You are viewing a plain text version of this content. The canonical link for it is here.

Posted to users@spamassassin.apache.org by martin smith <ma...@ntlworld.com> on 2005/06/12 13:58:35 UTC

Uri rules

Has the behaviour of the uri rule been changed at some point to match the
whole of the URL? I have just noticed I am getting some FP when one of my
uri rules matches against the URL rather than URI.
To prevent FP would be very difficult, I think to match the whole of the URL
with uri rules is not such a good thing, if you wanted to match something in
a URL it would be quite easy to do so in a body rule but to match just
against URI isn't so easy.

Martin

Re[2]: Uri rules

Posted by Robert Menschel <Ro...@Menschel.net>.

Hello Keith,

Thanks!  Did those off the top of my head, just before going to bed,
and thought I had forgotten something.  I believe your additions are
correct, and probably better than what we're actually using.

Bob Menschel

Wednesday, June 15, 2005, 7:51:52 PM, you wrote:

KI> Robert Menschel wrote:

>> SARE has been playing around with URI rules lately, and when we need
>> to test for something in the host/domain area, we use something like:
>> 
>>>uri  rule_name  m'(?:https?://)?[^/]*testgoeshere'

KI> I think you want a ^ at the start of your regex.  As it is, that will
KI> match any string with "testgoeshere" anywhere in it, since the match can
KI> start at the "t" rather than at the beginning of the string.
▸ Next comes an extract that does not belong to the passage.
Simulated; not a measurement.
{"material": "amorphous Al₀.₅B₀.₅O₀.₉₁N₀.₃₉ on GaN", "family": "amorphous insulators on GaN and silicon carbide", "design": {"channel": "GaN", "host": "Al", "guest": "B", "share": 0.5, "nitrogen": 0.3}, "what": "one periodic stack of amorphous Al₀.₅B₀.₅O₀.₉₁N₀.₃₉ and GaN(0001), with two interfaces", "formula": "Al31Ga120B31H18N146O63", "method": "Quenched from the melt with the learned potential PET-MAD, and partly relaxed in r²SCAN with the channel's inner planes held. The barriers use this stack's line-up, HSE06 edges for the channel, and dielectric-dependent PBE0 edges for the vibrating glass. The channel is two mirrored halves, whose backs are capped with hydrogen and face each other across a gap.", "check_against_measurements": {"summary": "Barriers for holes were compared with 18 photoemission values from three groups, mostly of simple oxides on GaN. A change of insulator within one group's values was 0.63 eV off, against 1.03 eV for predicting no change, but among the metal oxides alone it was hardly better than predicting no change. Barriers for electrons failed the same check (1.6 eV off, no better than no change), and oxynitrides, the interface's own dipole and the other properties are unchecked.", "properties": {"barrier for holes": {"bar": "missed, with an error in a change of 0.63 eV, where 0.5 was allowed and predicting no change gives 1.03", "least_change_taken_as_resolved": "0.65 eV"}}, "failed": {"barrier for electrons": "an error in a change of 1.63 eV, against a bar of 0.50 and 1.60 for predicting no change"}}, "known_limit": "Against 12 measured cases on GaN and SiC, ten of this method's conduction edges were within about 0.8 eV, as often high as low. MgO's was about 3 eV too low, and that of an oxide of Al and Ti 1.5 eV too high. So a change in the barrier for electrons between insulators was no better than predicting none.", "caveats": ["By our own rule, a cell is partly crystallised if its cations' strongest Bragg peak is over half a perfect crystal's. Glassy ones have 0.15 to 0.4 of it, and some lie between.", "The hybrid's gaps of these glasses can miss those of real films by about 2 eV either way. Silica's is 9.9 eV against a measured 8.9 (Afanas'ev and Stesmans, 2000), and MgO's barriers on GaN are 2.3 eV for holes and 0.1 for electrons, against a measured 1.2 and 2.8 (Supardan and colleagues, 2019)."], "against_photoemission": "This very pair wasn't compared. In the check's Al₂O₃ on GaN, the insulator's conduction edge over the channel's valence edge is 0.13 eV above the median of 3 series of measurements (whose values span 0.8 eV), and the barrier for holes is within 0.1 eV of the median of 2 series of measurements (whose values span 0.8 eV). In the check's Al₀.₆₄Ti₀.₃₆O₁.₆₈ on GaN, the insulator's conduction edge over the channel's valence edge is 1.55 eV above one group's measured value, and the barrier for holes is 0.66 eV above one group's measured value. Nitrogen moves the valence edge, and this design may miss by another amount.", "quench_ps": 14.1, "partly_crystallised": false, "strongest_bragg_peak_of_the_cations": 0.196, "barriers_ev": {"electrons": 3.115, "holes": 0.518},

>> In other words, the test must precede any/all slashes except for those
>> that might be within http://
>> 
>> When we need to test for something after the host/domain area, we
>> reverse that, like:
>> 
>>>uri rule_name m'(?:https?://)?.+/testgoeshere'

KI> For this I think you want something like

KI>     uri rule_name m'^(?:https?://)?[^/]+/.*testgoeshere'

KI> Without the ^ anchor and without changing . to [^/], you'll match things
KI> like 'http://testgoeshere.invalid/path', because the 'http://' part of
KI> the regex is optional.  And without adding .* after the slash, you won't
KI> match things like 'http://example.com/atestgoeshere' -- but maybe you're
KI> not wanting to.

Re: Uri rules

Posted by Keith Ivey <kc...@cpcug.org>.

Robert Menschel wrote:

> SARE has been playing around with URI rules lately, and when we need
> to test for something in the host/domain area, we use something like:
> 
>>uri  rule_name  m'(?:https?://)?[^/]*testgoeshere'

I think you want a ^ at the start of your regex.  As it is, that will 
match any string with "testgoeshere" anywhere in it, since the match can 
start at the "t" rather than at the beginning of the string.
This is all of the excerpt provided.